History of Austin, TX
Austin may be a lively city now, but it wasn’t always so. Many native tribes, including the Comanches, Lipan Apaches, and Tonkawas traveled and camped along the creeks for hundreds of years before the Spanish set up missions in the late 1700s. It wasn’t until the 1830s that the first white settlers arrived and named their village Waterloo. In 1839, Waterloo was proclaimed the capitol of the new Republic of Texas; however, a new city was quickly built in the wilderness and named after “the father of Texas,” Stephen F. Austin. The entire government of Texas arrived from Houston in October 1839, and from there the village grew, officially becoming a city in 1880.
From the construction of the Great Granite Dam on the Colorado River in 1893 to research laboratories and think tanks emerging in the 1950s, Austin has long been a revolutionary place known for its cultural life and technological innovations. Rapid growth in the 1970s led Austin into being the metro area it is today, with plenty of bars, wedding venues, parks, event venues, restaurants, and dining clubs.

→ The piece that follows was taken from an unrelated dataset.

0.4887], ["Si", 0.8333, 0.8333, 0.4887], ["Si", 0.6667, 1.0, 0.4887], ["Si", 0.8333, 0.3333, 0.4887], ["Si", 0.0, 0.6667, 0.4887], ["Si", 0.0, 0.1667, 0.4887], ["C", 0.1667, 0.6667, 0.475], ["C", 0.3333, 0.0, 0.475], ["C", 0.1667, 0.1667, 0.475], ["C", 0.3333, 0.5, 0.475], ["C", 0.5, 0.8333, 0.475], ["C", 0.5, 0.3333, 0.475], ["C", 0.6667, 0.6667, 0.475], ["C", 0.8333, 0.0, 0.475], ["C", 0.6667, 0.1667, 0.475], ["C", 0.8333, 0.5, 0.475], ["C", 0.0, 0.8333, 0.475], ["C", 0.0, 0.3333, 0.475], ["Si", 0.1667, 0.6667, 0.4337], ["Si", 0.3333, 0.0, 0.4337], ["Si", 0.1667, 0.1667, 0.4337], ["Si", 0.3333, 0.5, 0.4337], ["Si", 0.5, 0.8333, 0.4337], ["Si", 0.5, 0.3333, 0.4337], ["Si", 0.6667, 0.6667, 0.4337], ["Si", 0.8333, 0.0, 0.4337], ["Si", 0.6667, 0.1667, 0.4337], ["Si", 0.8333, 0.5, 0.4337], ["Si", 0.0, 0.8333, 0.4337], ["Si", 0.0, 0.3333, 0.4337], ["C", 1.0, 0.5, 0.4201], ["C", 0.1667, 0.8333, 0.4201], ["C", 0.0, 0.0, 0.4201], ["C", 0.1667, 0.3333, 0.4201], ["C", 0.3333, 0.6667, 0.4201], ["C", 0.3333, 0.1667, 0.4201], ["C", 0.5, 0.5, 0.4201], ["C", 0.6667, 0.8333, 0.4201], ["C", 0.5, 1.0, 0.4201], ["C", 0.6667, 0.3333, 0.4201], ["C", 0.8333, 0.6667, 0.4201], ["C", 0.8333, 0.1667, 0.4201], ["Si", 1.0, 0.5, 0.3787], ["Si", 0.1667, 0.8333, 0.3787], ["Si", 0.0, 0.0, 0.3787], ["Si", 0.1667, 0.3333, 0.3787], ["Si", 0.3333, 0.6667, 0.3787], ["Si", 0.3333, 0.1667, 0.3787], ["Si", 0.5, 0.5, 0.3787], ["Si", 0.6667, 0.8333, 0.3787], ["Si", 0.5, 1.0, 0.3787], ["Si", 0.6667, 0.3333, 0.3787], ["Si", 0.8333, 0.6667, 0.3787], ["Si", 0.8333, 0.1667, 0.3787], ["C", 0.1667, 0.6667, 0.3649], ["C", 0.3333, 0.0, 0.3649], ["C", 0.1667, 0.1667, 0.3649], ["C", 0.3333, 0.5, 0.3649], ["C", 0.5, 0.8333, 0.3649], ["C", 0.5, 0.3333, 0.3649], ["C", 0.6667, 0.6667, 0.3649], ["C", 0.8333, 0.0, 0.3649], ["C", 0.6667, 0.1667, 0.3649], ["C", 0.8333, 0.5, 0.3649], ["C", 0.0, 0.8333, 0.3649], ["C", 0.0, 0.3333, 0.3649], ["H", 0.1667, 0.6667, 0.3415], ["H", 0.3333, 0.0, 0.3415], ["H", 0.1667, 0.1667, 0.3415], ["H", 0.3333, 0.5, 0.3415], ["H", 0.5, 0.8333, 0.3415], ["H", 0.5, 0.3333, 0.3415], ["H", 0.6667, 0.6667, 0.3415], ["H", 0.8333, 0.0, 0.3415], ["H", 0.6667, 0.1667, 0.3415], ["H", 0.8333, 0.5, 0.3415], ["H", 0.0, 0.8333, 0.3415], ["H", 0.0, 0.3333, 0.3415], ["Si", 0.9957, 0.5007, 0.0001], ["Si", 0.1655, 0.8319, 0.0], ["Si", 0.0004, 0.9992, 0.0092], ["Si", 0.1613, 0.3337, 0.9972], ["Si", 0.3317, 0.6671, 0.9986], ["Si", 0.3336,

The Texas Capitol was once considered the 7th largest building in the world. In 1970, it was added to the National Register of Historic Places and was finally recognized as a National Historic Landmark in 1986. The building itself is an impressive feat, featuring a rectangular base with a four-story central block, symmetrical three-story wings, and a central dome rising in the middle. A central rotunda features art, with portraits of all the past presidents from Texas and all the former governors from the Republic of Texas. When you visit Austin, you’ll definitely want to make sure a tour of the Texas Capitol is on your to-do list.